Guest chapter 3 . 7/21
Love his musical talent. That's a really nice change. Wish that he sang or played guitar, but you can't win them all haha. I love that he's such a romantic, but it almost feels a little juvenile and like he is borderline low self esteem, which isn't sexy at all. I hope this changes soon.
Guest chapter 2 . 7/21
I read some reviews and see that some people agree about Nathan being over the top at times with his nice guy persona.

I just thought I would add, it's not that we don't like him being nice and romantic and he doesn't have to be his jerky/cocky self all the time. It's just Nathan was a wounded soul and he needed Haley. It was a huge part of their story. She was the reason he was the nice guy we all know and love later in the series. That didn't just happen. So, in order for him to be that guy, he needs to have a reason. He needs to meet her and for him to fall in love for reasons we see in the story. One of my favorite moments in the show is when he is talking to Lydia right before her death and says she is responsible for raising the woman who changed his whole world. That's what we love. And it makes the story and by extension Nathans character much less exciting and interesting when he just obsessively and without explanation, loves her from the very first lines. That's ok in a couple of stories, but not every single one of them. Having said that, your talent as a writer still Shines through.
Guest chapter 1 . 7/21
Ok so, the good news first: I think you are such an amazing writer and have a great talent. Honestly, I wouldn't be able to put myself out there and write for fans so, I don't want to come across as rude in reviews, I just like to be honest. I like almost everything about all
Of your stories. Now, the not as great news.. I just feel like Nathan is always already in love with her inexplicably and he's always a nice guy. So the elements that made naley great on the show get taken
Away in their dynamic and also 50% of the story is already over when he doesn't need to "fall for her" because he just is already. Always. Of course, I'm going to keep reading because your stories as a whole are always worth it. But I do wish that he had more of an edge or there was more to him. He was my favorite character because of his growth, depth and dynamic. He feels really one dimensional right now, so I hope to see that change in the future. And just as a quick note, it's a little over the top sometimes how you describe his reactions to her. Like what guy literally falls down just looking at someone? And would any girl really want a guy who seems that insecure or unsure that he can't even handle himself? Confidence is sexy. I hope to see him find some and become more interesting. But this is only chapter one of course, and I have no problems eating my words if it later becomes necessary. :)
Guest chapter 33 . 7/12
That was ridiculous. She just stood there and didn't tell Nathan that she was in love with him? I really hate it when pointless drama is added in just to extend the story another chapter or two. It makes me despise the weakness of the characters.

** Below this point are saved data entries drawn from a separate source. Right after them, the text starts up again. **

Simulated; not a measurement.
{"formula": "Hf3N4", "space_group": "I-43d", "property": "electronic permittivity and Born charges", "method": {"name": "HSE06 perturbation theory, with the ions held, on the structure from r²SCAN", "program": "dft", "known_error": "In our tests of HSE06 on 19 crystals without moments, the electronic permittivity was typically 2% from the measured one, and at worst 35% too low."}, "notes": ["The indices and the reflectance, at normal incidence, hold well below the gap and above the vibrations, and the polarisability is by Clausius and Mossotti's relation.", "Tensors have x along a and y in the plane of a and b, and a Born tensor is that of the atom at its site's listed position, with a row for each direction of the field.", "The structure's stability wasn't tested in HSE06.", "The values leave out spin–orbit coupling.", "The remaining notes are on the crystal's structure and ground state.", "The measured crystal that matches it was made under high pressure, and may be only metastable at normal pressure.", "A real form can lie above another if it is made at high pressure or temperature. DFT can also misrank two forms, as r²SCAN puts rutile above anatase, and hcp Co above bcc.", "The gap in r²SCAN is typically 20 to 30% too narrow, by our tests.", "With spin–orbit coupling a gap in r²SCAN is usually too narrow, so it needn't be nearer the real one than the gap without."], "caution": "Some of these results are doubtful; see the notes after them.", "structure": {"cell": {"a": 6.707}, "sites": [["Hf", "12a", 0.375, 0, 0.25], ["N", "16c", 0.065, 0.065, 0.065]], "relaxed_in": "r²SCAN", "starting_structure": "a measured one from the Crystallography Open Database"}, "values": {"electronic_permittivity": 9.24, "refractive_index": 3.04, "principal_refractive_indices": [3.039, 3.039, 3.039], "birefringence": 0.0, "reflectance_below_the_gap": 0.255, "electronic_polarisability_Å3_per_formula_unit": 13.2, "electronic_permittivity_tensor": [[9.24, 0, 0], [0, 9.24, 0], [0, 0, 9.24]], "born_charges_e": [{"site": "Hf", "mean": 5.01, "tensor": [[4.71, 0, 0], [0, 5.16, 0.08], [0, -0.08, 5.16]]}, {"site": "N", "mean": -3.76, "tensor": [[-3.76, -0.31, -0.05], [-0.05, -3.76, -0.31], [-0.31, -0.05, -3.76]]}]}, "ground_state": {"method": "r²SCAN", "program": "dft", "energy_above_hull_meV_per_atom": 87, "magnetic_order": "none"}, "notes_on_the_results": {"notes": ["Where the gap without exact exchange is narrow or closed, as it is here, HSE06's electronic permittivity can be far off.", "The remaining notes are on the crystal's structure and ground state.", "The crystal lies 87 meV per atom above another structure of this formula, one from OQMD in space group C2/m."]}, "run_times": {"this_property": ["HSE06 single point (14 atoms, 4×4×4 k-mesh): 23 s on 16 vCPUs (AMD EPYC).", "HSE06 DFPT permittivity and Born charges with their ground state (14 atoms, 4×4×4 k-mesh, 6×6×6 k-mesh for the field's response in a reduced basis, 2×2×2 k-mesh for the exact exchange in that response): 5.5 min on 16 vCPUs (AMD EPYC).", "Together these used 95 vCPU-minutes."]}}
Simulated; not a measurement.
{"formula": "Sr(ClO4)2·9H2O", "space_group": "Cmcm", "property": "spin–orbit splittings at the band edges", "method": {"name": "r²SCAN with spin–orbit coupling", "program": "dft", "known_error": "In our tests on 11 semiconductors with no atom heavier than tellurium, r²SCAN's split-off energies were typically 5% under the measured ones (in Carrier and Wei, arXiv:cond-mat/0403409), while its gaps are usually too narrow, and its spin splittings have had only one test against measurement (Sakano et al., arXiv:1205.3005)."}, "notes": ["The bands, and so the gap, were made self-consistent with spin–orbit coupling, with no atom moved.", "The crystal has an inversion, which with time reversal keeps every level twofold, so no band's spins are split.", "Coordinates of k are in the reciprocal axes of the conventional cell.", "The remaining notes are on the crystal's structure and ground state.", "In a crystal of molecules, the gap in r²SCAN+rVV10 was typically 35 to 45% narrower than by G₀W₀ in our tests."], "structure": {"cell": {"a": 18.541, "b": 6.758, "c": 10.845}, "sites": [["Sr", "4c", 0, 0.0588, 0.25], ["H", "8f", 0, 0.46, 0.6806], ["H", "16h", 0.0414, 0.2334, 0.5363], ["H", "16h", 0.1106, 0.3371, 0.1227], ["H", "16h", 0.1389, 0.1409, 0.0672], ["H", "16h", 0.2417, 0.0405, 0.5658], ["Cl", "8g", 0.1723, 0.6912, 0.25], ["O", "4c", 0, 0.447, 0.25], ["O", "8e", 0.2095, 0, 0], ["O", "8f", 0, 0.2325, 0.5931], ["O", "8g", 0.1268, 0.8644, 0.25], ["O", "8g", 0.247, 0.7518, 0.25], ["O", "16h", 0.0947, 0.2072, 0.0951], ["O", "16h", 0.1577, 0.4252, 0.6401]], "relaxed_in": "r²SCAN+rVV10", "starting_structure": "a calculated one from the Materials Project"}, "values": {"r²SCAN_gap_without_the_coupling_eV": 6.23, "r²SCAN_gap_with_the_coupling_eV": 6.23, "valence_top_at": "near k = (0.04, 0.29, 0)", "conduction_bottom_at": "Γ", "valence_spin_splitting_meV": 0, "valence_spin_splitting_coefficient_α_eV_Å": 0, "conduction_spin_splitting_meV": 0, "conduction_spin_splitting_coefficient_α_eV_Å": 0}, "ground_state": {"method": "r²SCAN+rVV10", "program": "dft", "energy_above_hull_meV_per_atom": 16, "magnetic_order": "none"}, "notes_on_the_results": {"notes": ["Without the coupling, neither edge is a threefold level that lies clear of the other bands, so no split-off energy is given."]}, "run_times": {"this_property": ["r²SCAN single point, 2 runs (76 atoms): 19 s (24 k-points) and 28 s (72 k-points) on 16 vCPUs (Intel Xeon).", "r²SCAN single point with band energies, 2 runs (76 atoms, 24 k-points): 8 s (bands at 12 k-points) and 37 s (bands at 36 k-points) on 16 vCPUs.", "r²SCAN+SOC single point with band energies (76 atoms, 24 k-points, with a search for the band edges over many further k-points): 92 s on 16 vCPUs (Intel Xeon).", "Together these used 49 vCPU-minutes."]}}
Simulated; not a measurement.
{"formula": "KNO3", "space_group": "R3m", "property": "electronic permittivity and Born charges", "method": {"name": "HSE06 perturbation theory, with the ions held, on the structure from r²SCAN", "program": "dft", "known_error": "In our tests of HSE06 on 19 crystals without moments, the electronic permittivity was typically 2% from the measured one, and at worst 35% too low."}, "notes": ["The indices and the reflectance, at normal incidence, hold well below the gap and above the vibrations, and the polarisability is by Clausius and Mossotti's relation. A single permittivity is a mean over directions, and the single index and the reflectance follow from the mean electronic permittivity. The principal indices are listed lowest first, and the birefringence is their spread.", "Tensors have x along a and y in the plane of a and b, and a Born tensor is that of the atom at its site's listed position, with a row for each direction of the field.", "The structure's stability wasn't tested in HSE06.", "The remaining notes are on the crystal's structure and ground state.", "The gap in r²SCAN is typically 20 to 30% too narrow, by our tests."], "values": {"electronic_permittivity": 2.14, "refractive_index": 1.46, "principal_refractive_indices": [1.328, 1.525, 1.525], "birefringence": 0.197, "reflectance_below_the_gap": 0.035, "electronic_polarisability_Å3_per_formula_unit": 4.96, "electronic_permittivity_tensor": [[2.32, 0, 0], [0, 2.32, 0], [0, 0, 1.76]], "born_charges_e": [{"site": "K", "mean": 1.2, "tensor": [[1.26, 0, 0], [0, 1.26, 0], [0, 0, 1.09]]}, {"site": "N", "mean": 1.97, "tensor": [[2.87, 0, 0], [0, 2.87, 0], [0, 0, 0.18]]}, {"site": "O", "mean": -1.06, "tensor": [[-1.67, 0.51, -0.02], [0.51, -1.08, 0.01], [-0.02, 0.01, -0.43]]}]}, "measured": ["Measured on KNO3 (Pnma): refractive index 1.335 (at 589 nm, lower of two listed indices).", "Measured on KNO3 (niter, Pnma): size of the birefringence 0.172 (single crystal, at 589 nm).", "Measured on KNO3 (orthorhombic nitre, Pnma): size of the birefringence 0.17 (at 589 nm)."], "structure": {"cell": {"a": 5.446, "c": 8.827}, "sites": [["K", "3a", 0, 0, 0], ["N", "3a", 0, 0, 0.4362], ["O", "9b", 0.1329, 0.8671, 0.4348]], "relaxed_in": "r²SCAN", "starting_structure": "a measured one from the Crystallography Open Database"}, "ground_state": {"method": "r²SCAN", "program": "dft", "energy_above_hull_meV_per_atom": 0, "magnetic_order": "none"}, "run_times": {"this_property": ["HSE06 single point (5 atoms, 50 k-points): 5 s on 16 vCPUs (AMD EPYC).", "HSE06 DFPT permittivity and Born charges with their ground state (5 atoms, 50 k-points, further k-points of its own for the field's response): 9 s on 16 vCPUs (AMD EPYC).", "Together these used 3.7 vCPU-minutes."]}}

23naley12scott chapter 41 . 4/3
Amazing story! Thank you
Hadley chapter 41 . 11/6/2014
Wow! Amazing story, I just read the entire thing! Please make a sequel!
thibbs65 chapter 41 . 6/20/2014
awesome writing I hope you are going to write more Naley stories
brianna4797 chapter 41 . 3/13/2014
This was absolutely brilliant . Well done :)
Guest chapter 18 . 3/21/2013
Type your review for this chapter here...
OliviaLovesFitz8 chapter 41 . 4/9/2012
1 week later and I'm finally done :) great story I adored it
FeJames chapter 41 . 12/29/2010
I loved the story! Nathan is so sweet. Amazing guy!